Everything has been going good in the last couple of weeks. I finished summer school and got a promotion at work! So now some of the stress is off and I actually got some good sleep last night. During the break between summer school and Fall semester I have a crap ton of things to do but I have also chosen to focus on getting in some physical activity. I am planning on going to the gym EVERY DAY till my dress fitting. I only need to lose 15.2 pounds to reach my first goal. I am confident I can do this and I am willing to work hard. I haven't hit the gym since last week and I know this is a crucial part of my weight loss journey.

I found a couple of new loves this week! I've been drinking detox and wellness tea and I started taking a B-Vit Complex. I usually struggle with any type of vitamin because it makes me sick to my stomach but with a proper meal in the morning, it has been a benefit.

Well not too much to update... I will check in tomorrow with my progress :)

Thanks for the continued support even though my blog was down for a week!!

Monday, July 23, 2012

P.E. with clients doesn't count obviously...

So I had my week one weigh in yesterday and then my Internet went down... So sorry this is a day late.

It wasn't anything too exciting to report anyways.. A bit frustrating if anything. I feel like I worked really hard last week.. Taking opportunities to do physical activity even when I didn't have to but for week one I guess it didn't pay off. Saturday night I was struggling a lot. I felt really depressed... Mikal wanted to go out to eat and I can just feel it in my bones that that wasn't an option for me. Not now.. Not yet. I want to maintain what I'm eating by making food at home. None the less it made me depressed and I'm sure bummed him out. I've just been in a funk mood lately. I'm sure its just lack of sleep and over working. I've also been experiencing some anxiety with not being able to go to the gym as much as I would like and when I end up in a situation where I don't have my food pre packed. I know that is something I need to check myself on and step back and breathe!

So anyways... Saturday night. Total funk mood. Totally looking forward to Sunday morning because I just know the scale is going to show me some results that I want to see. Who knows! Maybe I lost five pounds! I totally feel like it!!! Sunday morning I wake up, do my daily routine and its time. I bust out my beautiful new scale I had been waiting to use and hop on it. There it is......... My weigh in.......... Seriously??!! Wait... No.... I panic.

218.2 !!!??!!!!!!! NO WAY!

Seriously? I didn't even lose a pound. My heart broke a little to be honest. I'm not discouraged. I did awesome yesterday and I am on a roll today with my program, but I couldn't help but get that frustrating feeling. A little sick to my stomach even.
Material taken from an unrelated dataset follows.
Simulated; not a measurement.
{"formula": "Sr8PdAg2", "space_group": "C2/m", "property": "orbital make-up of the electronic states", "method": {"name": "r²SCAN, with Löwdin's projections of the states", "program": "our DFT code", "known_error": "In our tests on 61 crystals, our DFT code and VASP agreed within 0.05 eV on a centre and 1 point on a share nine times in ten, but another choice of orbitals often changes a share by 10 to 60% of itself, and typically moves a centre by 0.1 eV, or by 0.3 for an early metal's d and 0.7 for a metal's p."}, "notes": ["Our DFT code projects the states on free atoms' orbitals, made orthogonal by Löwdin's method, and our own script averages over energy, so counts and shares are approximate.", "A shell's centre is the mean energy of the middle 80% of its filled states, over all its element's atoms, and its marks are the means around their 10% and 90% points. Its count includes its share of the bonds, so a formally empty shell has one too.", "Energies are from the Fermi level, and states are counted down to −12 eV. A shell may have gaps between its marks, so its centre is a mean and needn't be a level. Weight in a distant band can pull a mark far out, and the centre too.", "Densities of states are of both spins, and are converged to about 5%, except beside narrow peaks and in dips. Those at the Fermi level are averaged over about 0.1 eV, so beside a steep edge they take in its tail.", "The rest of the states lies in shells that aren't named, such as most elements' outer s, or in no orbital, as between the atoms. Most metals' empty p shells aren't projected on, so their neighbours' counts and shares take in part of that weight.", "The empty d shell of Sr is projected on for the shares, and not for the counts.", "The d shell of Sr is wide enough to take in part of the neighbours' states, so its weight at the Fermi level can be too high."], "values": {"filled_shells": {"Pd 4d": {"electrons_per_atom": 9.7, "centre_eV": -3.13, "lower_mark_eV": -3.2, "upper_mark_eV": -3.0}, "Ag 4d": {"electrons_per_atom": 9.9, "centre_eV": -5.09, "lower_mark_eV": -5.2, "upper_mark_eV": -5.0}}, "states_at_the_fermi_level_per_eV_per_atom": 0.72, "mean_states_per_eV_per_atom_in_ranges_from_the_fermi_level": {"−1.5 to 0 eV": 0.6, "−0.3 to 0 eV": 0.61, "0 to 0.3 eV": 0.86, "0 to 1.5 eV": 1.2}, "shares_at_the_fermi_level_percent": {"Sr 4d": 69, "Pd 4d": 1, "Ag 4d": 1, "the rest": 30}, "states_at_the_fermi_level_per_eV_per_atom_of_its_element": {"Sr 4d": 0.69, "Pd 4d": 0.046, "Ag 4d": 0.022}}, "structure": {"cell": {"a": 13.717, "b": 9.835, "c": 7.486, "beta": 107.91}, "sites": [["Sr", "4i", 0.1316, 0, 0.7479], ["Sr", "4i", 0.4189, 0, 0.2225], ["Sr", "8j", 0.144, 0.2049, 0.246], ["Pd", "2a", 0, 0, 0], ["Ag", "4i", 0.3167, 0, 0.5596]], "relaxed_in": "r²SCAN", "starting_structure": "a calculated one from the Alexandria database"}, "ground_state": {"method": "r²SCAN", "program": "our DFT code", "energy_above_hull_meV_per_atom": 34, "magnetic_order": "none"}, "notes_on_the_results": {"notes": ["Within 1.5 eV of the Fermi level the density of states, per eV and atom and averaged over about 0.1 eV, is highest (1.53) at +0.95 eV. Within 1.5 eV of the Fermi level it is lowest (0.49) at −0.30 eV."]}, "run_times": {"this_property": ["Our DFT code, r²SCAN single point with density of states, 2 runs (11 atoms, 5×5×5 k-mesh, 9×9×9 k-mesh for the density of states): 58 to 59 s each on 16 vCPUs (AMD EPYC).", "Of these, the runs added for the analysis of the shells (methods run: r²SCAN) used 16 vCPU-minutes.", "Of these, the runs added for the analysis of the Fermi level (methods run: r²SCAN) used 15 vCPU-minutes.", "A calculation may also rest on runs that weren't added for it."]}}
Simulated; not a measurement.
{"formula": "ZrPd8Ga2", "space_group": "C2/m", "property": "Bader charges", "method": {"name": "r²SCAN, with Bader's analysis of the density", "program": "our DFT code", "known_error": "In our tests on over 100 crystals, our DFT code's and VASP's mean charges of an element differed by 0.01 e in the median, and by about 0.3 e at most, in perchlorates, where our DFT code's match a calculation with all the electrons."}, "notes": ["Sites are numbered by element in the order of the structure's list, and are given only where an element's atoms differ by 0.05 e or more.", "A Bader charge is not an oxidation state: in a salt it's usually smaller, and in an alloy it also counts how the atoms share the space.", "Our own script averages the atoms' charges, and gives any maximum of the density on a bond between two like atoms of a non-metal or metalloid to those atoms.", "Electrons between the atoms, as in an electride, count as an atom's unless the density has a maximum there."], "structure": {"cell": {"a": 13.866, "b": 4.091, "c": 6.423, "beta": 112.48}, "sites": [["Zr", "2a", 0, 0, 0], ["Pd", "4i", 0.1075, 0, 0.4673], ["Pd", "4i", 0.1789, 0, 0.9309], ["Pd", "4i", 0.3453, 0, 0.7783], ["Pd", "4i", 0.4619, 0, 0.2703], ["Ga", "4i", 0.2887, 0, 0.3388]], "relaxed_in": "r²SCAN", "starting_structure": "a calculated one from the Alexandria database"}, "values": {"mean_charges_e": {"Zr": 1.82, "Pd": -0.39, "Ga": 0.66}, "charges_of_unlike_sites_e": {"Pd1": -0.39, "Pd2": -0.36, "Pd3": -0.45, "Pd4": -0.38}, "mean_basin_volumes_Å3": {"Zr": 12.5, "Pd": 16.6, "Ga": 11.6}}, "ground_state": {"method": "r²SCAN", "program": "our DFT code", "energy_above_hull_meV_per_atom": 75, "magnetic_order": "none"}, "run_times": {"this_property": ["Our DFT code, r²SCAN single point with Bader charges (11 atoms, 560 k-points): 25 s on 16 vCPUs (Intel Xeon)."]}}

A friend sent me the picture to the right and I thought  would share it because it makes me smile. I know what I need to do. I will do it and I will accomplish my goals. I do feel A LOT healthier already and I am ready to take on the world in that sense. Mikal and I went to the river on Saturday and I was able to do a crazy hike back up to the top that I knew even was difficult for him. I love doing activities like that. I love nature, biking, hiking and running. Now I just need my body to be in a space where that is possible! I want to go explore the world in a new way. Hike mountains and cross crazy impossible seas!!!! I will be that some day. The person I am on the inside will not be pushed down and held back by what I am on the outside. I've got this!
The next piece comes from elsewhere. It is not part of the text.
0.3161, 0.7715], ["O", 0.1574, 0.6456, 0.8112], ["Al", 0.4795, 0.7986, 0.9427], ["O", 0.8479, 0.6753, 0.6161], ["Zn", 0.8268, 0.8702, 0.8399], ["O", 0.2508, 0.3091, 0.7172], ["Zn", 0.9875, 0.5089, 0.8315], ["O", 0.8277, 0.1778, 0.9601], ["O", 0.9828, 0.0036, 0.6138], ["O", 0.2085, 0.02, 0.715], ["O", 0.9997, 0.211, 0.7695], ["O", 0.55, 0.2546, 0.7985], ["O", 0.6225, 0.7952, 0.9631], ["Zn", 0.6974, 0.2735, 0.8244], ["Zn", 0.8521, 0.07, 0.7455], ["O", 0.834, 0.6562, 0.7207], ["O", 0.6688, 0.317, 0.6173], ["Zn", 0.3319, 0.5049, 0.6333], ["Zn", 0.0431, 0.0062, 0.6931], ["Zn", 0.1545, 0.1756, 0.6327], ["O", 0.3504, 0.5595, 0.8219], ["O", 0.0263, 0.0117, 0.961], ["O", 0.7386, 0.5582, 0.6669], ["O", 0.4958, 0.3384, 0.9028], ["O", 0.4894, 0.2593, 0.742], ["O", 0.3268, 0.1753, 0.6184], ["O", 0.864, 0.9689, 0.7127], ["O", 0.5662, 0.5205, 0.8509], ["Zn", 0.5087, 0.8465, 0.6303], ["Al", 0.8784, 0.3881, 0.6896], ["Zn", 0.842, 0.4747, 0.6375], ["O", 0.5732, 0.5878, 0.7172], ["Zn", 0.6555, 0.1308, 0.9381], ["Zn", 0.4997, 0.3127, 0.9428], ["O", 0.663, 0.831, 0.6122], ["O", 0.4912, 0.4782, 0.7792], ["O", 0.9806, 0.5196, 0.9617], ["O", 0.0591, 0.8626, 0.6714], ["Zn", 0.4567, 0.9477, 0.8935], ["O", 0.7347, 0.1512, 0.7541], ["Zn", 0.6213, 0.198, 0.7317], ["O", 0.5933, 0.9332, 0.9177], ["O", 0.332, 0.6585, 0.9631], ["O", 0.777, 0.5204, 0.9064], ["Zn", 0.4859, 0.9908, 0.6802]]}, "definitions": "The barrier for holes is the channel's valence edge less the insulator's, and that for electrons is the insulator's conduction edge less the channel's. By our own rule, the glass's valence edge passes over one filled level for every 20 anions, which in oxides usually puts it 0.2 to 0.7 eV under the highest, and with nitrogen can put it further. Its conduction edge passes over up to as many empty levels that are spread over fewer than ten atoms.", "run_times": ["r²SCAN and HSE06 on the channel's crystal (4 atoms): 11 s on 16 vCPUs (Intel Xeon).", "melt, quench and vibrations of the glass with PET-MAD, 6 runs (147 atoms): 2,968 to 3,508 s each on 4 vCPUs (AMD EPYC, Intel Xeon).", "r²SCAN relaxation of the glass in the DFT code, 6 runs (147 atoms): 330 to 1,006 s each on 16 vCPUs (Intel Xeon).", "levels of the glass in the DFT code, once with HSE06 and twice with dielectric-dependent PBE0, 6 runs (147 atoms): 983 to 1,627 s each on 16 vCPUs (Intel Xeon).", "melt and quench of the insulator on the channel with PET-MAD, 10 runs (324 atoms): 798 to 3,679 s each on 16 vCPUs (AMD EPYC, Intel Xeon).", "r²SCAN relaxation of the stack in the DFT code, 10 runs (414 atoms): 394 to 1,467 s each on 16 vCPUs (Intel Xeon)."]}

I have a dress fitting for the dress I am wearing in my friend's wedding. The fitting is September 1st. I told them I was planning on losing weight so now I need to show them and give the alterations team a run for their money! It's only a couple days before Melissa's wedding as well. So I need to kick it in to high gear! Thank you everyone for the continued support. I have heard so many encouraging words and inspiring stories and thoughts. I am blessed to have so many people in my life pushing my for all the right reasons.

With love.

Saturday, July 21, 2012

Asics and Confidence

What a great week for my goals. I weigh in tomorrow and I am a little nervous about it. I feel great and I have been told by a couple people (who don't know I have a blog) that I am looking good so hopefully that number will reflect on the scale as well! I know there is more than the number on the scale like feeling better and the way your close fit blah blah blah, but lets be honest! Anyone losing weight wants to see that number go down!!! I was nervous that the scale I did my weigh in on last week was off so I did go out and buy a new one from Walmart haha. I think I'm just being paranoid. Maybe I just need to be proud and accept that I weighed in less than I though. Guess we will find out tomorrow!

Once again I would like to thank people who have been reaching out to me and showing me support. Its great to hear it and I know its a taboo subject to talk about in person, but it makes me feel good. I don't get awkward or offended in any way and sometimes its nice to have that REAL talk. Things are always easier on the computer I think...

Anyways! This was my first week really getting serious about weight loss and I feel like it was a success. I was able to make good choices about what I consumed even when I didn't have pre packed food for the day! I completely cut out my white mochas and replaced them with Iced Coffee. That is probably the hardest part out of everything but will most likely get me the biggest results haha! However, I am a bit upset on how much I actually made it to the gym. I worked two doubles this week and had school after work so it cut in to time I had for the gym. I'm not trying to make excuses but I physically can't function properly if I don't get enough sleep!! I have been trying to squeeze in extra fitness at work like offering to walk my clients up and down the dreaded hill (not a far walk, but a total thigh workout if you do it enough) and trying to move around a bit more. Also, when we take the girls to P.E. I am able to participate while still keeping close supervision... I think it actually increases my ability to supervise because I am right there in it. Go me! I do know that if I want to see the kind of results I'm shooting for I need to make time for the gym. When I do go, I get a great work out and I leave feeling 100 times better and more accomplished.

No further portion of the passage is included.